◆ **EXERCISE DESCRIPTION**
Whenever a line in the records below holds the string "zone", copy it out.

◆ **RECORDS PROVIDED**
Simulation summary

According to r2SCAN, the (100) surface of TaNiB2 (Pnma) (no spin) has a WF of 4.33 eV.

According to r2SCAN, Mo2MnB2(221) surface (No. 127) has a WF of 4.45 eV.

At the r2SCAN level, Ti5CuSb2(110) surface (No. 140) shows a WF of 4.19 eV.

At the r2SCAN level, C15 LaOs2(111) surface (No. 227) shows a WF of 2.35 eV.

r²SCAN gives Ca2Au15Sn2 in R-3m a volume of 20.2 Å³ per atom.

Calculated properties

* NaSbTe2 (space group R-3m): GLLB-SC computed bandgap Eg from the GLLB-SC potential 1.42 eV [measured: NaSbTe2 (alloy, Fm-3m): band gap = 0.47 eV]
* lithium strontium gallium nitride (LiSrGaN2) (space group P21/c): GLLB-SC computed bandgap Eg from the GLLB-SC potential 3.66 eV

WVS4 (P-6m2, hexagonal), neutral Cu interstitial, periodic cell with 24 atoms | PBE+D3(BJ) | maximum host-atom displacement Δr_max: 0.212 Å
Mo2S3Se (P3m1), neutral S interstitial, 24-atom cell | PBE+D3(BJ) | maximum host-atom displacement Δr_max: 1.502 Å
1T-TiS2, neutral S self-interstitial, biaxial ε_∥ = +1% on (0001), 27 atoms/cell | rev-vdW-DF2 | maximum host-atom displacement Δr_max: 1.027 Å
hexagonal close-packed Y, neutral C interstitial, periodic cell with 36 atoms | PBEsol | maximum host-atom displacement Δr_max: 0.077 Å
Fe₈Ge₃O₁₆ (space group P1) by r²SCAN+U → average volume per atom 11 Å^3/atom
GeICl (space group P4mm) by rev-vdW-DF2 → average volume per atom 33 Å^3/atom
K₂OsO₂Cl₄ (space group I4/mmm) by GGA-PBE → average volume per atom 26 Å^3/atom; vs experimental value: volume 23.76 Å³/atom (diffraction)
LiAl(CO₃)₂ (space group I-42d) by HSE → average volume per atom 12 Å^3/atom
HfIr (space group P31m) by r²SCAN → average volume per atom 18 Å^3/atom
KCr3As3 (space group P21/m), no spin by r²SCAN → average volume per atom 21 Å^3/atom
Li₂CrMoS₄ (space group P2/m) by r²SCAN → average volume per atom 17 Å^3/atom
Ag5H2F12 (space group P21/c) by r²SCAN → average volume per atom 13 Å^3/atom
TlCdF₃ (space group R3m) by r²SCAN → average volume per atom 17 Å^3/atom
YOsIr (space group Imma) by r²SCAN → average volume per atom 18 Å^3/atom
ThIn (space group I4/mmm) by GGA-PBEsol → average volume per atom 27 Å^3/atom; vs experimental value: ThIn (Pbcm): volume 29.22 Å³/atom (diffraction)
Sr₃FeMoO₇ (space group I4mm) by r²SCAN → average volume per atom 13 Å^3/atom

NbKN₂ (Fd-3m, cubic)
functional: r²SCAN
electron band mass: 0.46 m0

CoZnS₂ (P-4m2, tetragonal)
functional: rVV10
electron band mass: 2.28 m0

Ca₅BaO₆ (C2/m, monoclinic)
functional: HSE
remark: doubtful
electron band mass: 0.54 m0

InBN₂ (R3m, rhombohedral)
functional: optB88-vdW
electron band mass: 0.16 m0

TaScPb₂O₆ (Pmm2, orthorhombic)
functional: GGA-PBEsol
electron band mass: 0.32 m0

TiBeCdSe₄ (I-4, tetragonal)
functional: GGA-PBEsol
electron band mass: 0.64 m0

NiWO4 (P2/c), at 8 GPa
functional: r²SCAN
electron band mass: 0.99 m0

Na₂H₄InO₄Br (P4/nmm, tetragonal)
functional: GAM
electron band mass: 0.43 m0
Simulation summary

the gas-phase reaction TaCl4(NH2) → TaCl4 + NH2 by CCSD(T)//PBE0-D3(BJ) (remark: not checked against measurements) → bond dissociation enthalpy at 298 K 354.7 kJ/mol
gas-phase reaction Si(vinyl)(NMe2)3 → Si(NMe2)3 + vinyl by ωB97M(2)//PBE0-D3(BJ) (remark: not checked against measurements) → bond dissociation enthalpy at 298 K 429.7 kJ/mol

DFT results

compound; space group; system; theory; remark; result
Zn2MgSSe2; Cm; using the CdZn2SSe2 cell parameters; HSEsol; -; calculated band-gap energy 2.66 eV
TlGeI3; R-3; using the TlSnI3 cell parameters; DFT-PBEsol; -; "average nearest-neighbor distance 2.977 Å; average Ge-site bond length (6 nearest neighbors) 3.074 Å"
MgBa2S2Br2; I4/mmm; -; BLYP+D3(BJ); without LO-TO splitting; maximum zone-center phonon frequency (no LO-TO splitting) 392 cm^-1
Zr-Nb-Cr compound ZrNbCr4; F-43m; -; MACE-MPA-0 (machine-learned potential); -; formation energy per atom -0.05 eV atom⁻¹
Fe-Rh compound Fe2Rh; Fd-3m; -; SevenNet-l3i5 (machine-learned potential); -; formation energy per atom -0.03 eV atom⁻¹
Mg2CaI6 (magnesium calcium iodide); C2/m; -; DFT (LDA); -; direction-averaged hole mass mh (harmonic mean) 0.556 m0
RbCsBr2F2; I4mm; pressurized to 4 GPa; DFT-PBEsol; without LO-TO splitting; maximum zone-center phonon frequency (no LO-TO splitting) 319 cm^-1
Mo2Ti2S5Te3; P3m1; uniaxial [1-100] strain of +2.25%, laterally clamped; HSE12s; -; calculated band-gap energy 0.00 eV
Ga2Hf4CN; P-3m1; using the Ti4Ga2CN cell parameters; DFT-HSE06; -; calculated band-gap energy 0.00 eV
BeAg2SnTe4 (beryllium silver tin telluride); I-42m; -; r2SCAN+rVV10; -; calculated band-gap energy 0.00 eV
RbLiTe (rubidium lithium telluride); P-6m2; -; DFT-PBEsol; -; atomic volume 33.4 Å^3/atom
BaPtSnGe2 (barium platinum tin germanide); Fmm2; -; DFT-r2SCAN; -; atomic volume 23.5 Å^3/atom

When HgCdSeTe in I2_12_12_1, no. 24 is calculated with PET-OMAD-S (machine-learned potential), the volume is 31 Å³ per atom.

We ran MACE-MPA-0 (machine-learned potential) on V3Te in Pm-3m, no. 221 and found that its volume is 15 Å³ per atom.

When Ge7S3Se4 in R3m, no. 160 is calculated with PBEsol, the formation energy is -0.3 eV per atom.

When NaLi2Nb3O6 in Cm, no. 8 is calculated with PBEsol, the lowest optical phonon at the zone centre (negative if imaginary) is 166.4 cm⁻¹.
Calculated properties

| Crystal | Case | Functional | Remark | Result |
|---|---|---|---|---|
| β-Si3N4(0001) with 6.0 × 10¹⁴ cm⁻² OH and 6.0 × 10¹⁴ cm⁻² NH | reaction O-H* + Ru(EtCp)(dmpd) → O-Ru(EtCp)* + Hdmpd (Ru(EtCp)(dmpd) = (2,4-dimethylpentadienyl)(ethylcyclopentadienyl)ruthenium), 1.50 nm² cell, gas at 10 Pa | transition-state theory on r2SCAN+rVV10 | this method missed its lab check on sticking probabilities; the slab has a lower form | log10 of the net rate per site in s⁻¹ at 150 °C, for this reaction in the absence of competing ones -9.2; log10 of the net rate per site in s⁻¹ at 250 °C, for this reaction in the absence of competing ones -6.3; log10 of the net rate per site in s⁻¹ at 350 °C, for this reaction in the absence of competing ones -4.3; log10 of the net rate per site in s⁻¹ at 450 °C, for this reaction in the absence of competing ones -3.1 |
| SiO2 on Si(001) | Si dangling bond (backed by three Si, a model of the Pb1 centre) near the interface, 0.6 Å into the Si from interface 2, total charge 0, reaction: Si-H + HF → Si-F + H2 | r2SCAN+rVV10 + transition-state theory with a kT/h prefactor | one path at one site in one model; not checked against measurements | log10(kf/s⁻¹) with zero-point energy correction at 125 °C -4.8; log10(kf/s⁻¹) with zero-point energy correction at 400 °C 2.7 |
Li4OBr2 (space group I4/mmm), Mg at the Li position (10-fold site), on 1 of 36 sublattice sites
functional: r²SCAN+D3(BJ)
computed widest gap in the density of states around E_F: 4.566 eV
computed ε(lowest unoccupied) − ε(highest occupied): 0.245 eV

SrCu2O3 (space group Cmmm), P substituting for O (6-fold site), 1 in 18
functional: HSE
ΔE_sub: 4.92 eV

MoCo3Ni4 (space group I4/mmm), (100) surface, 6.9 Å film
functional: SevenNet-l3i5 (machine-learned potential)
surface formation energy: 2.41 J/m²

Cu4Al (10-11) (space group P-3m1), 9.0 Å thick layer
functional: GGA-PBEsol
density of states N(E) averaged over approximately E_F ± 0.2 eV: 0.378 states/eV per atom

DFT results

* aluminium nitride (space group F4̄3m, No. 216): GGA-PBE (remark: doubtful) m_h* (harmonic average over directions) 0.661 m_0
Calculated properties

Sr3MgIn (space group C2/c), Sn_In, 1-in-6 replacement | rMS-RPBEl | density of states within about 0.4 eV of the Fermi energy: 0.706 states/eV per atom
HoCr6Ge6 (space group P6/mmm) | hybrid DFT (HSE06) | density of states within about 0.4 eV of the Fermi energy: 0.479 states/eV per atom | degree of spin polarisation around EF: -21.95 % | maximum spin magnetic moment on a single atom: 3.515 μ_B
YGa5Al (space group P4/mmm), Ca_Y, x_Ca = 25% | hybrid DFT (HSE06) | density of states within about 0.4 eV of the Fermi energy: 0.321 states/eV per atom
Sr2Au2Sb (space group P4/mbm) | DFT (LDA) | density of states within about 0.4 eV of the Fermi energy: 0.426 states/eV per atom
NbRhCu4 (space group F-43m) | vdW-DF-cx | density of states within about 0.4 eV of the Fermi energy: 0.417 states/eV per atom
Fe2P (space group Pnma) | hybrid DFT (HSE06) | density of states within about 0.4 eV of the Fermi energy: 0.163 states/eV per atom | degree of spin polarisation around EF: -17.79 % | maximum spin magnetic moment on a single atom: 2.799 μ_B [experiment: Fe2P (P-62m): ordered moment 2.2 μB (for Fe, the largest, at the site with five P neighbours, by neutron diffraction)]
ScAgAl (space group P-62c) | rMS-RPBEl | density of states within about 0.4 eV of the Fermi energy: 0.455 states/eV per atom
BaScP2O8 (space group P-3m1), neutral H interstitial, 36-atom cell | hybrid DFT (HSE06) | density of states within about 0.4 eV of the Fermi energy: 0.447 states/eV per atom
NbMo2SiC4 (space group P3m1), As substituting for C (next to 3 Nb and 1 Si), 1 in 16 | OFR2 | density of states within about 0.4 eV of the Fermi energy: 0.505 states/eV per atom
Mg2Zn3Al (space group R-3m) | WC | density of states within about 0.4 eV of the Fermi energy: 0.331 states/eV per atom
cobalt arsenide sulfide (space group Pmn2_1) | DFT (LDA) | density of states within about 0.4 eV of the Fermi energy: 0.175 states/eV per atom
La5Pb2O12 (space group C2/m) | DFT-PBEsol | density of states within about 0.4 eV of the Fermi energy: 0.918 states/eV per atom | Hill-averaged shear modulus GH: 43.28 GPa | VRH Young's modulus: 116.2 GPa | Poisson's ratio from the Hill-averaged bulk and shear moduli: 0.342 | polycrystalline longitudinal sound velocity: 5.065 km/s | transverse sound velocity vt of the polycrystalline aggregate: 2.479 km/s
ZrCuAl (space group P31m), Vac_Zr^{0}, 27-atom simulation cell | HSE03+SOC | density of states within about 0.4 eV of the Fermi energy: 0.474 states/eV per atom
Sr2NiGe (space group R3m), Zn_Ge, 1-in-7 replacement | HSE03 | density of states within about 0.4 eV of the Fermi energy: 0.656 states/eV per atom
Ba5TaN4F2 (space group Cm) | DFT-PBEsol (remark: doubtful: it relaxed to a cell whose proportions differ from the given one's by over 8%) | density of states within about 0.4 eV of the Fermi energy: 0.252 states/eV per atom
LaTa2Ir2 (space group I4/mmm) | BLYP | density of states within about 0.4 eV of the Fermi energy: 0.617 states/eV per atom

◆ **ANSWER TO THE PROBLEM**
MgBa2S2Br2; I4/mmm; -; BLYP+D3(BJ); without LO-TO splitting; maximum zone-center phonon frequency (no LO-TO splitting) 392 cm^-1
RbCsBr2F2; I4mm; pressurized to 4 GPa; DFT-PBEsol; without LO-TO splitting; maximum zone-center phonon frequency (no LO-TO splitting) 319 cm^-1
When NaLi2Nb3O6 in Cm, no. 8 is calculated with PBEsol, the lowest optical phonon at the zone centre (negative if imaginary) is 166.4 cm⁻¹.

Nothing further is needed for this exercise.